The holdings of the Bongo family have long been a subject of speculation and, for much of the last decade, a subject of legal action by the French authorities as well.
Mr. Bongo’s father, Omar, ruled Gabon for more than four decades until his death in 2009, accumulating fleets of expensive cars, luxurious properties in France and overstuffed bank accounts along the way.
Critics have long denounced the disparity between the lives of the people in a country where a third live on less than $1.25 a day and the family’s sumptuous properties in Paris and elsewhere in France, the focus of a long-running judicial inquiry.
Around 40 such houses and apartments were identified by the nongovernmental organization Transparency International, which sued Mr. Bongo’s father and other African leaders in 2008 in a case that has come to be known in France as the “ill-gotten gains affair.”
President Ali Ben Bongo of Gabon. Credit Stephanie Lecocq/European Pressphoto Agency
Late on Monday, Mr. Bongo said in a speech on national television that he was giving up “to the Gabonese” two properties in Paris; his father’s immense residence in the Gabonese capital, Libreville; and the “income from my portion of the inheritance” in order to “aid the education and development of Gabon’s youth.”
The two houses in Paris are in the Seventh and Eighth Arrondissements, two of the city’s most exclusive districts, and the home in Libreville is “gigantic,” an aide to Mr. Bongo said in a telephone interview from the Gabonese capital. The aide said the mansion would become part of a national university system that critics say is in tatters.
The unexpected donation this week comes in a fraught context for Mr. Bongo. The two Paris properties are part of the continuing “ill-gotten gains” court case in France, said William Bourdon, a Paris lawyer who has led the fight to expose several African leaders’ plundered wealth.
In addition, Mr. Bongo’s cabinet director, Maixent Accrombessi, was arrested this month by the French authorities at Charles de Gaulle Airport outside Paris as he was about to board a plane for Gabon. He was accused of receiving bribes from a French company that makes military uniforms, according to French news reports.
Mr.
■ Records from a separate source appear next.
DFT results

According to HSE06 on r²SCAN+rVV10 geometries, a vacuum-separated ZrO₂ (112) slab containing 8 cation planes and constructed from the tetragonal structure (space group P42/nmc) (indexed on a 3.6 × 3.6 × 5.2 Å cell, with 1 × (O added as a peroxide) on each face per 37 Å² cell) (remark: this method missed its lab check; the k-mesh can miss a band edge) has an ionisation energy (from the bulk band edge, mean of both faces) of 8.17 eV. At the ωB97X-D3(BJ) level, the gas-phase reaction Al(CH3)3 + cyclo[NHSiH2NHSiH2] → Al(cyclo[NSiH2NHSiH2])(CH3)2 + CH4 (second reactant: a molecular model of a silazane ring of two Si; surface modeled: silicon nitride) shows a Al-C distance (reacting bond in the first reactant) of 1.96 Å, a Al-C Mayer bond order (reacting bond in the first reactant) of 1.05 and a Hirshfeld charge on the Al in the first reactant of 0.59 e. According to r²SCAN, cubic molybdenum (space group No. 229) (in shear on (001) along [100], other stresses relaxed) has a strain energy (at 21% shear strain) of 226.2 meV/atom, a strain energy (at 24.5% shear strain) of 304.9 meV/atom, a strain energy (at 26.2% shear strain) of 348.6 meV/atom and a strain energy (at 28% shear strain) of 392.9 meV/atom. At the LAK on r²SCAN geometries level, an O atom (bonded to 1 In, 1 Ga and 2 Zn at 1.91 to 2.34 Å) in amorphous InGaZnO4 of low density (4.75 g/cm³) (defect-free, quenched sample 6) (remark: such values missed their lab check; a learned potential made the glass) shows a quadrupole coupling C_Q of ¹⁷O of -2.12 MHz. According to a collision-limit estimate on ωB97M-V//PBE0-D3(BJ), the gas-phase reaction [AlH2F]2 → 2 AlH2F (remark: not checked against measurements) has a log10 of an upper bound on the high-pressure rate constant in s⁻¹ (200 °C) of -1.2, a log10 of an upper bound on the high-pressure rate constant in s⁻¹ (300 °C) of 2.2 and a log10 of an upper bound on the high-pressure rate constant in s⁻¹ (400 °C) of 4.5. At the rev-vdW-DF2//r²SCAN+rVV10 level, the reaction HfCp(NMe2)3 → C11H22HfN3* + H* (by C-H scission; HfCp(NMe2)3 = (cyclopentadienyl)tris(dimethylamido)hafnium) at a full inhibitor layer of 1,3-dimethylimidazol-2-ylidene (bound by IMe → C5H7N2* + ½ H2; 3.4 per nm²) on clean W(110) surface (1.48 nm² cell) (remark: not checked against measurements; a product has no bond to the surface, and might desorb) shows a reaction energy (from the separated reactants to the adsorbed products) of 0.19 eV. At the r²SCAN level, an O atom (neighbours In at 2.11 Å (which has 5 O), In at 2.14 Å (6 O), In at 2.18 Å (5 O); 2.56 Å from the defect) at an O vacancy (charge +2; the missing O was bonded to 1 In, 2 Ga and 1 Zn; nearest metals In at 2.2 Å, Ga at 2.2 Å, Ga at 2.4 Å, Zn at 3.1 Å and Ga at 3.2 Å) in amorphous InGaZnO_x (In/Ga/Zn molar ratio 4/2/3) (remark: not checked against measurements; a learned potential made the glass; the structure isn't a minimum in HSE06; without the cell's charged background, about 0.2 eV higher per unit of positive charge; with the core hole its sign may differ) shows an initial-state O 1s binding-energy shift (relative to its element's mean in the defect-free film) of 0.31 eV and an initial-state O 1s binding-energy shift (relative to the same atom without the defect) of 0.68 eV. According to harmonic transition-state theory on r²SCAN+rVV10//rev-vdW-DF2, the reaction CF2C(O)CC(CF3)O* → CC(CF3)O* + CF2CO* on Rh(211) (remark: the same calculation in rev-vdW-DF2 missed its lab check on barriers; the slab's lower magnetic state isn't used) has a log10 of the forward rate constant in s⁻¹ (200 °C) of 3.3, a log10 of the forward rate constant in s⁻¹ (300 °C) of 5.0, a log10 of the forward rate constant in s⁻¹ (400 °C) of 6.2 and a log10 of the backward rate constant in s⁻¹ (300 °C, per site at unit coverages) of -3.6. At the PBEsol ΔSCF on r²SCAN+rVV10 geometries level, a C atom (in C3H10HfNO2; bonded to 2 H, N and C) of the adsorbed product of the step O-Hf(NEtMe)2(OH)* + H2O → O-Hf(NEtMe)(OH)2* + HNEtMe (earlier: Hf(NEtMe)4 binds at O-H and loses NEtMe as HNEtMe, then H2O replaces the grafted group's NEtMe with OH, releasing HNEtMe) on SiO₂(101) (α-cristobalite, single SiOH: 4.9 nm⁻²) (coverage 0.61 per nm²) (remark: not checked against measurements; the product may have lower forms) shows a core-level C 1s binding-energy shift (relative to C bonded to 2 H, N and C in gaseous Hf(NEtMe)4) of 0.39 eV. According to rev-vdW-DF2//r²SCAN+rVV10, the etch step *OH + *OH → *O + H2O(g) (H2O forming from OH and a neighbouring OH; once the site has reacted with 2 HF) on a-HfO₂ surface, no adsorbates (1.19 nm² cell) (remark: not checked against measurements; one patch of a glass that a learned potential made; the initial surface may have a lower form) has an activation barrier of 1.51 eV and a reverse barrier (from the adsorbed products) of 0.55 eV. At the PBEsol level, Si-substituted rutile TiO₂ (1 Si_Ti per 8-f.u. cell) ((001) film at -2% biaxial strain, space group C2/m, the ideal rutile cell's axes a ≤ b) (remark: the same calculation in PBEsol on the r2SCAN+rVV10 structure missed its lab check) shows an optical permittivity along a of 6.85, an optical permittivity along b of 6.85 and an optical permittivity along c of 7.96. According to r²SCAN-D4//ωB97X-D3(BJ), the gas-phase dissociative electron attachment e⁻ + SnH2(NHMe2) → SnH(NHMe2)⁻ (as loosely held pieces) + H (remark: not checked against measurements) has a thermochemical threshold energy at 0 K of 2.03 eV.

We ran DFT-r2SCAN on Cu2MgSbS4 (space group I-42m) and found that its Cu 3d contribution to N(EF) in states per eV per Cu atom is 0.30, its Sb 5s contribution to N(EF) in states per eV per Sb atom is 0.52, its Sb 5p contribution to N(EF) in states per eV per Sb atom is 0.037 and its S 3p contribution to N(EF) in states per eV per S atom is 0.52.
We ran DFT-r2SCAN on Y6AsS5 (space group C2/m) and found that its Y 4d contribution to N(EF) in states per eV per Y atom is 0.70, its As 4s contribution to N(EF) in states per eV per As atom is 0.005, its As 4p contribution to N(EF) in states per eV per As atom is 0.11 and its S 3p contribution to N(EF) in states per eV per S atom is 0.071.
When HfTiCu4Al2 (space group P4/mmm) is calculated with DFT-r2SCAN, the Hf 5d contribution to N(EF) in states per eV per Hf atom is 0.58, the Ti 3d contribution to N(EF) in states per eV per Ti atom is 1.04, the Cu 3d contribution to N(EF) in states per eV per Cu atom is 0.084 and the Al 3p contribution to N(EF) in states per eV per Al atom is 0.18.
When BaY3Ru (space group P63/mmc) is calculated with DFT-r2SCAN, the Ba 5d contribution to N(EF) in states per eV per Ba atom is 0.91, the Y 4d contribution to N(EF) in states per eV per Y atom is 0.73 and the Ru 4d contribution to N(EF) in states per eV per Ru atom is 0.24.
We ran DFT-r2SCAN on HfNbMo4 (space group F-43m) and found that its Hf 5d contribution to N(EF) in states per eV per Hf atom is 0.39, its Nb 4d contribution to N(EF) in states per eV per Nb atom is 0.50 and its Mo 4d contribution to N(EF) in states per eV per Mo atom is 0.52.
We ran DFT-r2SCAN on Y5Ag (space group C2/m) and found that its Y 4d contribution to N(EF) in states per eV per Y atom is 0.94 and its Ag 4d contribution to N(EF) in states per eV per Ag atom is 0.086.
When BiP5 (space group P21/m) is calculated with DFT-r2SCAN, the Bi 6s contribution to N(EF) in states per eV per Bi atom is 0.004, the Bi 6p contribution to N(EF) in states per eV per Bi atom is 0.052 and the P 3p contribution to N(EF) in states per eV per P atom is 0.020.
When Sc4PdGa (space group Cm) is calculated with DFT-r2SCAN, the Sc 3d contribution to N(EF) in states per eV per Sc atom is 0.76, the Pd 4d contribution to N(EF) in states per eV per Pd atom is 0.11, the Ga 4s contribution to N(EF) in states per eV per Ga atom is 0.016 and the Ga 4p contribution to N(EF) in states per eV per Ga atom is 0.40.
We ran r²SCAN+rVV10 on TiSb3S8 (space group R-3m) and found that its Ti 3d contribution to N(EF) in states per eV per Ti atom is 0.73, its Sb 5s contribution to N(EF) in states per eV per Sb atom is 0.20, its Sb 5p contribution to N(EF) in states per eV per Sb atom is 0.027 and its S 3p contribution to N(EF) in states per eV per S atom is 0.19.
When La2AuZn4Ge3 (space group P-4m2) is calculated with DFT-r2SCAN, the La 5d contribution to N(EF) in states per eV per La atom is 0.36, the La 4f contribution to N(EF) in states per eV per La atom is 0.062, the Au 5d contribution to N(EF) in states per eV per Au atom is 0.059, the Zn 3d contribution to N(EF) in states per eV per Zn atom is 0.006, the Ge 4s contribution to N(EF) in states per eV per Ge atom is 0.019 and the Ge 4p contribution to N(EF) in states per eV per Ge atom is 0.15.
When TmMnGe (space group P-62m) is calculated with DFT-r2SCAN, the Tm 5d contribution to N(EF) in states per eV per Tm atom is 0.85, the Mn 3d contribution to N(EF) in states per eV per Mn atom is 0.89, the Ge 4s contribution to N(EF) in states per eV per Ge atom is 0.013 and the Ge 4p contribution to N(EF) in states per eV per Ge atom is 0.14.
When Sc2Ni2Zn (space group C2/c) is calculated with DFT-r2SCAN, the Sc 3d contribution to N(EF) in states per eV per Sc atom is 0.81, the Ni 3d contribution to N(EF) in states per eV per Ni atom is 0.36 and the Zn 3d contribution to N(EF) in states per eV per Zn atom is 0.012.
When FrCuAmS3 (space group Cmcm) is calculated with r²SCAN+rVV10, the Cu 3d contribution to N(EF) in states per eV per Cu atom is 0.31, the Am 6d contribution to N(EF) in states per eV per Am atom is 0.077, the Am 5f contribution to N(EF) in states per eV per Am atom is 1.13 and the S 3p contribution to N(EF) in states per eV per S atom is 0.29.
We ran DFT-r2SCAN on Y5RuIr2 (space group Pbam) and found that its Y 4d contribution to N(EF) in states per eV per Y atom is 0.60, its Ru 4d contribution to N(EF) in states per eV per Ru atom is 0.17 and its Ir 5d contribution to N(EF) in states per eV per Ir atom is 0.23.
When Pt3Au2In8 (space group Cmmm) is calculated with DFT-r2SCAN, the Pt 5d contribution to N(EF) in states per eV per Pt atom is 0.25, the Au 5d contribution to N(EF) in states per eV per Au atom is 0.078, the In 5s contribution to N(EF) in states per eV per In atom is 0.10 and the In 5p contribution to N(EF) in states per eV per In atom is 0.27.
When ordered Hf0.5Ti0.5N (space group P4/mmm) is calculated with DFT-r2SCAN, the Hf 5d contribution to N(EF) in states per eV per Hf atom is 0.33, the Ti 3d contribution to N(EF) in states per eV per Ti atom is 1.01 and the N 2p contribution to N(EF) in states per eV per N atom is 0.11.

We ran TPSS on Bi5Au2 in I4/mmm, no. 139 (pressure: 8 GPa) and found that its volume per atom is 24 Å³ per atom. We ran AM05 on Cu3Ni in Cmmm, no. 65 (pressure: 1.5 GPa) and found that its volume per atom is 11 Å³ per atom. When Ni2CoGeSi2 in Pm, no. 6 is calculated with vdW-DF-cx, the volume per atom is 12 Å³ per atom. We ran LDA on FeZn2Si in Fm-3m, no. 225 (remark: not the ground state; doubtful) and found that its volume per atom is 12 Å³ per atom. When Mn2Na3RbF12 in P-4m2, no. 115 is calculated with PBE+U, the volume per atom is 15 Å³ per atom. When V3TiO8 in Pmmm, no. 47 is calculated with PET-OMat-S (machine-learned potential), the volume per atom is 10 Å³ per atom. We ran PBEsol on Co4NbTi in F-43m, no. 216 and found that its volume per atom is 12 Å³ per atom. We ran PBE on GaIn3O6 in R3, no. 146 (biaxial ε_∥ = -1.2%, (0001) plane) and found that its volume per atom is 12 Å³ per atom. When Ti3MoSi2Ge2 in Pmm2, no. 25 is calculated with PBEsol, the volume per atom is 15 Å³ per atom. We ran PBEsol on ScTaO4 in C2/c and found that its volume per atom is 11 Å³ per atom. When NbTaC2 in R-3m, no. 166 (biaxial ε_∥ = -1.5%, (0001) plane) is calculated with PET-OMat-S (machine-learned potential), the volume per atom is 11 Å³ per atom. We ran r²SCAN+SOC on BiSrO2Br in Cmcm, no. 63 and found that its volume per atom is 21 Å³ per atom. As measured, it has a volume of 20.88 Å³/atom (diffraction). When ScBiSTe2 in R3m, no. 160 is calculated with LDA, the volume per atom is 27 Å³ per atom. When Fe2AsCl in P-6m2, no. 187 is calculated with PET-OMat-S (machine-learned potential), the volume per atom is 17 Å³ per atom. When Bi2Sb4SeTe8 in Cm, no. 8 (biaxial ε_∥ = +3%, (100) plane) is calculated with r²SCAN+D3(BJ), the volume per atom is 34 Å³ per atom. We ran r²SCAN+D3(BJ) on AsTe in P6_3/mmc, no. 194 (starting from the NiAs-type structure) and found that its volume per atom is 25 Å³ per atom. We ran SCAN on Nb (pressure: 6 GPa) and found that its volume per atom is 17 Å³ per atom. When Nb (Im-3m) at ambient pressure is measured, the volume is 18.07 Å³/atom (diffraction). We ran r²SCAN on IrRhPt6 in P-6m2 (-3.6% biaxial strain in the (0001) plane) and found that its volume per atom is 14 Å³ per atom. We ran CHGNet 0.3.0 (machine-learned potential) on SiPbN2F2 in Cmmm, no. 65 (pressure: 7.5 GPa) and found that its volume per atom is 12 Å³ per atom. We ran PBEsol on Ga3NAs2 in I-4m2 and found that its volume per atom is 18 Å³ per atom. When rutile (TiO2) is calculated with PET-OMAD-S (machine-learned potential), the volume per atom is 10 Å³ per atom. When TiO2 (P42/mnm) is measured, the volume is 10.39 Å³/atom (300 K, diffraction). When HfSnGe2 in R3m, no. 160 is calculated with vdW-DF2, the volume per atom is 32 Å³ per atom. We ran MACE-MPA-0 (machine-learned potential) on LaScTa2Se8 in Cm and found that its volume per atom is 28 Å³ per atom. We ran PET-OMAD-S (machine-learned potential) on CuAu-ordered Ga2PAs in P-4m2, no. 115 (biaxial ε_∥ = +2%, (100) plane) and found that its volume per atom is 22 Å³ per atom. We ran MACE-MPA-0 (machine-learned potential) on Ta2NbC3 in P-3m1, no. 164 and found that its volume per atom is 11 Å³ per atom. We ran CHGNet 0.3.0 (machine-learned potential) on Ni2RuTiSi8 in Cmmm, no. 65 (pressure: 12 GPa) and found that its volume per atom is 13 Å³ per atom. We ran PET-MAD-S 1.6 (machine-learned potential) on InGaPAs in R3m and found that its volume per atom is 24 Å³ per atom. When Sn2CuAgNi4 in R-3m, no. 166 is calculated with PW91, the volume per atom is 14 Å³ per atom. We ran PBE+D3(BJ) on SnMgO2 in P4mm, no. 99 (pressure: 4 GPa) and found that its volume per atom is 15 Å³ per atom. We ran PBEsol on Fe3Pt2Ni3 in P4mm and found that its volume per atom is 12 Å³ per atom. We ran SevenNet-l3i5 (machine-learned potential) on Cr3Ti4N7 in C2/m, no. 12 and found that its volume per atom is 9 Å³ per atom. When Nb2PbO6 in R3, no. 146 (biaxial ε_∥ = +0.5%, (0001) plane) is calculated with PET-OMAD-S (machine-learned potential), the volume per atom is 14 Å³ per atom. Measurements on unstrained Nb2PbO6 (R3m) find a volume of 13.62 Å³/atom (diffraction).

Bongo is also facing a potentially turbulent re-election campaign next year — his takeover from his father in 2009 was marred by violence — and revelations this year in the French news media about secret Monaco bank accounts held by his father that contain more than 30 million euros.
“There’s an immense opacity in which all these goods were acquired,” said Mr. Bourdon, the Paris lawyer. “We’ve got to be sure this isn’t just a piddling-about with an immense inheritance. This is just one declaration in a universe of opacity.”
“Is this not simply an attempt to restore tarnished credit in the face of a pressing electoral calendar?” he asked.
Mr. Bongo’s aide, Igor Nyambie Simard, said that his boss was simply looking after the interests of the country’s youth and was concerned about the “catastrophic” results of recent school tests.
“Ali Bongo is not implicated in the ‘ill-gotten gains affair,’ ” Mr. Simard said. “He doesn’t need this inheritance. Sure, he lives well. But everything he’s got, he wants to dedicate it to the youth.”
But a longtime opponent of the Bongos, repeatedly harassed by the government over the years, rejected those explanations.
“This is a demagogic decision; he’s never publicly said what the heritage of the Bongos amounts to,” the opponent, Marc Ona, a well-known environmental campaigner, said in an interview from Libreville. “He’s got to tell us how many classrooms he’s built over the years. The answer is like zero.”
“There’s a confusion between the Gabonese state and the Bongo family,” Mr. Ona added. “The state is what? Him.”